Yufen Yu <yuyufen@xxxxxxxxxx> · Mon, 18 Jul 2022 20:35:28 +0800

We do test on a virtio scsi device (/dev/sda) and the default mq
scheduler is 'none'. We found a IO hung as following:

blk_finish_plug
  blk_mq_plug_issue_direct
      scsi_mq_get_budget
      //get budget_token fail and sdev->restarts=1

			     	 scsi_end_request
				   scsi_run_queue_async
                                   //sdev->restart=0 and run queue

     blk_mq_request_bypass_insert
        //add request to hctx->dispatch list

  //continue to dispath plug list
  blk_mq_dispatch_plug_list
      blk_mq_try_issue_list_directly
        //success issue all requests from plug list

After .get_budget fail, scsi_mq_get_budget will increase 'restarts'.
Normally, it will run hw queue when io complete and set 'restarts'
as 0. But if we run queue before adding request to the dispatch list
and blk_mq_dispatch_plug_list also success issue all requests, then
on one will run queue, and the request will be stall in the dispatch
list and cannot complete forever.

To fix the bug, we run queue after issuing the last request in
function blk_mq_sched_insert_requests.

Signed-off-by: Yufen Yu <yuyufen@xxxxxxxxxx>
---
 block/blk-mq-sched.c | 2 +-
 1 file changed, 1 insertion(+), 1 deletion(-)

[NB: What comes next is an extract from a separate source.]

At the hybrid DFT (HSE06) level, the F-Mg pair ($\mathrm{F_{i}}$–$\mathrm{Mg_{Si}}$) in alpha-quartz SiO$_{2}$ (charge -2, spin 1/2, about C1 symmetry, nucleus: Mg with 4 O at 1.89 to 2.19 Å and 1 F at 2.09 Å, part of the defect, 2.19 Å from the atom with the most spin) (remark: the isotropic part lacks core polarization) shows a ²⁵Mg isotropic hyperfine coupling constant of 1.28 MHz and an anisotropic ²⁵Mg hyperfine coupling constant b (A∥ = a + 2b) of -0.52 MHz.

diff --git a/block/blk-mq-sched.c b/block/blk-mq-sched.c
index a4f7c101b53b..c3ad97ca2753 100644
--- a/block/blk-mq-sched.c
+++ b/block/blk-mq-sched.c
@@ -490,8 +490,8 @@ void blk_mq_sched_insert_requests(struct blk_mq_hw_ctx *hctx,
 		blk_mq_insert_requests(hctx, ctx, list);
 	}
 
-	blk_mq_run_hw_queue(hctx, run_queue_async);
  out:
+	blk_mq_run_hw_queue(hctx, run_queue_async);
 	percpu_ref_put(&q->q_usage_counter);
 }
 
-- 
2.31.1